The French 75 cocktail is decidedly lovelier than its armament namesake, though its preparation and presentation have varied greatly over the decades. The original, first introduced in Paris’s New York Bar, was a ruby-red mixture of gin, apple brandy, lemon juice and grenadine and served in a leggy cocktail glass. Other iterations have involved calvados, powdered sugar and even absinthe mixed with the gin and lemon base, with the modern-day addition of champagne introduced in the roaring ‘20’s. High ball glasses, champagne flutes and gilded coupes have all been used to serve it with its signature lemon twist on the rim.
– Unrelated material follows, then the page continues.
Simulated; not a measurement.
{"material": "amorphous Si₂₁As₁₃Se₆₆", "family": "infrared chalcogenide glasses", "design": {"base": "Se", "second": "Si", "second_percent": 21, "third": "As", "third_percent": 13, "fourth": null, "fourth_percent": 0}, "nominal_atomic_percent": {"As": 13.0, "Se": 66.0, "Si": 21.0}, "method": "One cell of this glass, which learned potentials quenched from the melt and DFT then relaxed. One cell's values scatter about the glass's. The melts were cooled under a load, which was chosen to bring six trial glasses near their measured densities. So fast a quench leaves more disorder than a real glass has, and the composition may really crystallise or unmix. VASP then calculated the cells in r²SCAN+rVV10 at one k-point, without spin. A cell counts as relaxed if no force is over 0.15 eV/Å. A learned potential proposes how the ions follow a strain or a field, and directions in which it slides are pinned. That can leave one cell's modulus a fifth too high. The moduli are Voigt's averages, an upper bound. Neighbours are counted within 0.4 Å of the sum of their covalent radii but not across four-membered rings, and their means are over the atoms. The mean bond length averages each kind of bond's median. The formation energy is from the elements' crystals and molecules, whose runs had their own cutoff and k-meshes, with no correction. The electrons' responses are plain r²SCAN's. The spectrum is of independent electrons on a finer mesh, with the empty bands raised by HSE06's shift. Tauc's line is fitted where α is 100,000 to 400,000 per cm. The index is at 1550 nm, from that spectrum alone. The index leaves out the defects' absorption, below the Tauc gap or under 0.25 eV in r²SCAN. A nearly gapless cell's index can be a fifth from the others'.", "check_against_measurements": {"summary": "Against measurements on chalcogenide films and glasses, this method's mean error, and its root-mean-square error in a change, were: density 3% low and 4% (32 cases, and 1 with no value); Young's modulus 14% low and 20% (32 cases); index 7% high and 11% (18 cases); dielectric constant κ 4% high and 24% (8 cases, and 2 with no value); Tauc gap 22% low and 29% (27 cases). Over amorphous materials of all sorts, they were 1% high and 2% for 50 bond lengths, and 1% high and 13% for 53 coordination numbers. Between like materials the Tauc gap did no better than predicting no change. There were too few cases to judge dielectric constant κ. No formation energy or thermal conductivity was compared.", "properties": {"density": {"bar": "met", "least_change_taken_as_resolved": "10%"}, "Young's modulus": {"bar": "missed, with an error in a change of 20%, against a bar of 13% and 44% for predicting no change", "least_change_taken_as_resolved": "22%"}, "refractive index": {"bar": "missed, with an error in a change of 11%, against a bar of 3.5% and 22% for predicting no change", "least_change_taken_as_resolved": "13%"}, "mean bond length": {"bar": "missed, with an error in a change of 2.7% among films, against a bar of 2% and 22% for predicting no change", "least_change_taken_as_resolved": "4%"}, "mean coordination number": {"bar": "missed, with an error in a change of 13% (15% among films), against a bar of 10% and 69% for predicting no change", "least_change_taken_as_resolved": "17%"}}, "failed": {"Tauc gap, between like materials": "an error in a change of 29%, against a bar of 9% and 24% for predicting no change"}}, "atoms_in_the_cell": {"As": 12, "Se": 65, "Si": 21}, "density_g_per_cm3": 3.633, "youngs_modulus_gpa": 12.456, "mean_coordination": 2.551, "mean_bond_length_angstrom": 2.332, "formation_energy_ev_per_atom": -0.286, "static_dielectric_constant": 6.511, "refractive_index": 2.265, "tauc_gap_ev": 2.182, "bulk_modulus_gpa": 10.886, "shear_modulus_gpa": 4.757, "electronic_dielectric_constant": 5.057, "hse06_gap_between_levels_at_gamma_ev": 2.377, "failures": [], "structure_from_the_learned_potential": {"cubic_cell_side_angstrom": 14.439, "positions_angstrom": {"As": [[13.913, 3.624, 3.054], [4.203, 12.953, 10.162], [0.393, 6.993, 7.459], [10.573, 10.126, 7.716], [3.575, 11.437, 4.487], [0.259, 8.836, 1.619], [3.267, 5.964, 5.279], [12.773, 0.452, 2.603], [6.475, 7.059, 10.236], [7.631, 6.693, 7.036], [1.256, 8.908, 3.958], [9.711, 6.023, 13.63]], "Se": [[7.184, 8.427, 12.156], [13.274, 6.864, 1.551], [0.666, 9.355, 7.966], [8.072, 8.916, 6.087], [0.319, 12.48, 14.121], [12.652, 12.269, 5.059], [11.966, 0.652, 8.488], [9.951, 2.694, 12.608], [1.733, 2.623, 8.628], [14.242, 3.47, 7.5], [3.944, 1.039, 1.402], [0.823, 6.331, 13.029], [7.642, 0.991, 8.615], [5.458, 12.489, 3.403], [2.77, 8.132, 10.685], [5.479, 8.713, 8.785], [2.76, 6.532, 7.542], [11.92, 5.796, 12.635], [8.823, 10.526, 9.338], [7.971, 12.367, 14.3], [2.315, 11.709, 10.998], [3.908, 11.602, 8.179], [13.017, 10.528, 1.722], [13.891, 1.64, 4.405], [12.563, 8.544, 4.928], [11.398, 14.393, 14.029], [14.222, 6.088, 9.623], [8.986, 13.773, 11.257], [3.797, 8.188, 14.317], [9.066, 12.947, 6.271], [13.659, 13.637, 11.044], [8.471, 4.483, 12.234], [9.858, 10.967, 3.393], [5.247, 3.804, 7.81], [9.742, 7.354, 2.907], [5.903, 11.592, 11.251], [1.969, 12.787, 3.226], [9.538, 3.743, 2.671], [4.448, 5.215, 12.507], [13.501, 2.781, 11.237], [2.638, 3.597, 5.02], [9.583, 5.483, 6.21], [1.301, 6.507, 4.014], [7.447, 2.91, 1.782], [13.756, 9.394, 11.458], [5.993, 11.847, 7.122], [2.312, 0.829, 12.433], [4.155, 4.772, 1.713], [12.182, 11.539, 8.904], [10.397, 0.356, 3.277], [12.136, 4.836, 4.376], [7.553, 1.883, 5.244], [5.931, 0.739, 12.631], [10.945, 4.143, 9.254], [6.647, 5.618, 4.209], [9.46, 8.028, 12.283], [8.595, 6.681, 9.223], [11.61, 8.09, 8.594], [7.006, 6.583, 0.695], [11.003, 1.628, 6.544], [11.302, 11.172, 12.802], [3.971, 12.313, 14.373], [3.554, 9.342, 3.277], [12.693, 2.501, 1.314], [4.257, 0.672, 6.678]], "Si": [[3.36, 2.758, 7.006], [6.385, 4.871, 2.093], [7.162, 9.974, 7.9], [1.184, 13.307, 12.157], [6.184, 1.841, 7.07], [7.068, 13.211, 12.347], [13.203, 9.565, 9.231], [12.053, 10.458, 3.767], [4.045, 0.072, 13.765], [12.8, 12.884, 13.02], [3.829, 13.282, 2.027], [12.714, 2.728, 9.098], [4.868, 6.206, 0.077], [10.506, 12.876, 4.486], [9.865, 12.902, 13.159], [11.944, 6.918, 3.405], [0.602, 7.559, 11.116], [2.967, 6.952, 12.593], [11.52, 3.899, 11.459], [8.89, 0.762, 6.71], [8.91, 5.507, 4.035]]}}, "structure_relaxed_by_dft": {"cubic_cell_side_angstrom": 14.465, "positions_angstrom": {"As": [[13.917, 3.604, 3.049], [4.211, 12.956, 10.192], [0.356, 7.018, 7.464], [10.564, 10.158, 7.712], [3.485, 11.449, 4.522], [0.258, 8.86, 1.637], [3.249, 5.947, 5.263], [12.79, 0.424, 2.563], [6.503, 7.049, 10.244], [7.667, 6.691, 7.085], [1.253, 8.903, 3.986], [9.756, 6.027, 13.689]], "Se": [[7.214, 8.412, 12.168], [13.329, 6.871, 1.572], [0.673, 9.378, 7.99], [8.088, 8.928, 6.137], [0.301, 12.452, 14.109], [12.723, 12.32, 5.036], [12.024, 0.642, 8.382], [9.945, 2.67, 12.73], [1.698, 2.757, 8.669], [14.213, 3.514, 7.518], [3.953, 0.985, 1.41], [0.792, 6.356, 13.035], [7.63, 1.086, 8.638], [5.373, 12.512, 3.455], [2.793, 8.111, 10.697], [5.478, 8.687, 8.776], [2.733, 6.544, 7.512], [11.979, 5.726, 12.712], [8.822, 10.557, 9.35], [8.022, 12.377, 14.272], [2.347, 11.691, 11.047], [3.903, 11.628, 8.192], [12.951, 10.471, 1.718], [13.918, 1.612, 4.368], [12.607, 8.57, 4.976], [11.446, 14.45, 13.946], [14.228, 6.117, 9.624], [8.993, 13.829, 11.23], [3.765, 8.138, 14.378], [9.163, 13.054, 6.366], [13.727, 13.637, 11.005], [8.512, 4.484, 12.295], [9.866, 10.976, 3.52], [5.202, 3.883, 7.76], [9.816, 7.385, 2.92], [5.927, 11.615, 11.262], [1.902, 12.709, 3.132], [9.669, 3.766, 2.804], [4.419, 5.186, 12.546], [13.522, 2.743, 11.258], [2.56, 3.581, 5.015], [9.656, 5.55, 6.27], [1.29, 6.495, 3.969], [7.599, 2.998, 1.813], [13.791, 9.419, 11.468], [5.991, 11.879, 7.144], [2.32, 0.793, 12.456], [4.272, 4.732, 1.732], [12.199, 11.574, 8.876], [10.426, 0.307, 3.247], [12.199, 4.87, 4.429], [7.523, 1.902, 5.25], [5.949, 0.734, 12.654], [10.877, 4.058, 9.347], [6.735, 5.708, 4.219], [9.498, 7.984, 12.254], [8.657, 6.757, 9.265], [11.644, 8.123, 8.57], [7.044, 6.637, 0.65], [10.977, 1.789, 6.574], [11.314, 11.202, 12.758], [3.992, 12.297, 14.361], [3.544, 9.346, 3.31], [12.651, 2.503, 1.324], [4.217, 0.711, 6.748]], "Si": [[3.306, 2.8, 7.019], [6.5, 4.94, 2.104], [7.143, 9.991, 7.932], [1.193, 13.3, 12.168], [6.154, 1.896, 7.085], [7.095, 13.244, 12.345], [13.224, 9.605, 9.24], [12.076, 10.477, 3.808], [4.062, 0.037, 13.786], [12.835, 12.898, 12.975], [3.791, 13.251, 1.991], [12.701, 2.711, 9.124], [4.897, 6.186, 0.073], [10.552, 12.912, 4.534], [9.898, 12.949, 13.116], [12.005, 6.949, 3.441], [0.604, 7.584, 11.116], [2.953, 6.936, 12.618], [11.524, 3.835, 11.536], [8.896, 0.85, 6.739], [8.998, 5.561, 4.088]]}}, "run_times": ["melt and quench on a learned NEP in LAMMPS, and an anneal on PET-MAD-S 1.6, 6 runs (98 to 102 atoms): 1,223 to 1,292 s each on 4 vCPUs (AMD EPYC).", "r²SCAN+rVV10 relaxation in VASP, 6 runs (98 to 102 atoms): 583 to 921 s each on 16 vCPUs (AMD EPYC, Intel Xeon).", "r²SCAN response to a field in VASP, 4 runs (98 to 102 atoms): 1,661 to 3,003 s each on 16 vCPUs (AMD EPYC, Intel Xeon).", "r²SCAN+rVV10 force constants in VASP, 4 runs (98 to 102 atoms): 415 to 853 s each on 16 vCPUs (AMD EPYC, Intel Xeon).", "r²SCAN+rVV10 elastic constants in VASP, 3 runs (98 to 102 atoms): 841 to 1,149 s each on 16 vCPUs (AMD EPYC).", "HSE06 levels in VASP, 4 runs (98 to 102 atoms): 137 to 297 s each on 16 vCPUs (AMD EPYC, Intel Xeon).", "r²SCAN optical spectrum in VASP, 4 runs (98 to 102 atoms): 418 to 819 s each on 16 vCPUs (AMD EPYC, Intel Xeon).", "r²SCAN+rVV10 elastic constants in VASP, with no result, 3 runs: 858 to 1,093 s each on 16 vCPUs (AMD EPYC, Intel Xeon)."]}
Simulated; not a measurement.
{"subject": "A step of wet etching: the Si–N bond of Si(CH₃)(NH₂)₂–NHSiH₃, attacked in water by H₃O⁺ (hydrolysis), with 3 further water molecules", "context": "The cluster is a free molecule that stands for one site of SiCN, with no lattice to hold it. The etchant is met in acid baths. Clusters and etchants are crossed systematically, so this needn't be a workable etch, and one step's rate isn't a film's etch rate.", "cluster_smiles": "C[Si:1](N)(N)[NH:2][SiH3]", "etchant_smiles": "[OH3+:3]", "numbered_atoms": "1 is the centre, 2 leaves it, and 3 or an atom like it attacks. Protons on N, O, S and halogens are free to move, so the names are of the starting forms.", "total_charge": 1, "method": {"search": "A learned potential (OrbMol-v2), with a correction for the solvent that we fitted to DFT, searched at random for the complexes, intermediates and saddles, with protons passing directly or by way of the other molecules. It kept only paths on which the named etchant breaks the named bond, though a water may bind the centre too, and which leave the cluster's other bonds whole. So an attack by another of the molecules, on another bond or on a capping group may be faster. Most of that search ran on a quicker network that we taught to copy the potential, which then refined the lowest. All structures are closed shells, so no path by way of radicals, or of the solid's own electrons and holes, was searched.", "structures_and_vibrations": "B3LYP-D4 in PySCF, in a C-PCM continuum of water with SMD's radii (but at least 2 Å for metals), then converged the lowest candidates, followed each saddle downhill to both its ends by relaxations in short steps, and gave the vibrations, by differences of its forces. Its basis is def2-SVP on H to F, and def2-TZVP on heavier atoms without the main groups' f functions, with diffuse functions on N, chalcogens and halogens. Every structure, vibration and energy here is from DFT or beyond. B3LYP-D4 can misjudge two unlike saddles by 30 kJ/mol against ωB97M-V, so one that it passed over may be lower in that method.", "energies": "Final energies are single points by PySCF, in the def2-TZVPD basis with density fitting, in SMD's continuum of water at 25 °C, with SMD18's radii for Br and I and at least 2 Å for each metal. Elements past Kr have def2's scalar-relativistic core potentials, and there is no other relativity, no spin–orbit coupling and no counterpoise correction. The second continuum is C-PCM, with 1.2 times the van der Waals radii (1.32 Å for H, and at least 2.4 Å for metals) and no surface tensions. The values in a vacuum are on the same structures. There most ions with two or more negative charges don't bind their last electrons, which only the basis holds in. CCSD(T) is a composite estimate of its basis limit in a vacuum, with ωB97M-V's solvation energy added: Hartree–Fock in quadruple zeta, MP2's correlation extrapolated from triple and quadruple zeta (both by PySCF), and Psi4's DLPNO-CCSD(T) less its local MP2 in triple zeta, with its normal cut-offs, but for a tight one on pairs and looser ones on triples. The bases are jun-cc-pV(n+d)Z for H, B to F and Al to Cl, cc-pwCVnZ for the d block, and aug-cc-pwCVnZ less its highest diffuse shell for the heavier p block, with core potentials from Cu on. The d block's outer cores and the heavier p block's d shells are correlated, and other cores are frozen. On 14 small reactions of ours, the local approximation was 0.014 eV (0.6% of their mean size) from canonical CCSD(T) on average, and at most 0.04 eV (3%), and bound every complex a little too weakly. ωB97M-V was repeated in def2-QZVPPD, as a check of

Like so many Parisian styles and fashions over the years, the French 75 cocktail has evolved, yet remained popular among the most stylish elite. And we can think of nowhere more posh to sip one than the bars, lounges and open decks of a Crystal ship as you sail to the picturesque harbors in France. Until then, bring this post-war favorite to your own home bar.
Crystal’s French 75
5 oz. Roederer Estate sparkling wine
1 oz. Tanqueray No. 10 gin
1 oz. Fresh Lemon Sour
Mix the gin and lemon sour and shake well, then add the sparkling wine. Serve in a champagne flute a lemon peel spiral on the rim.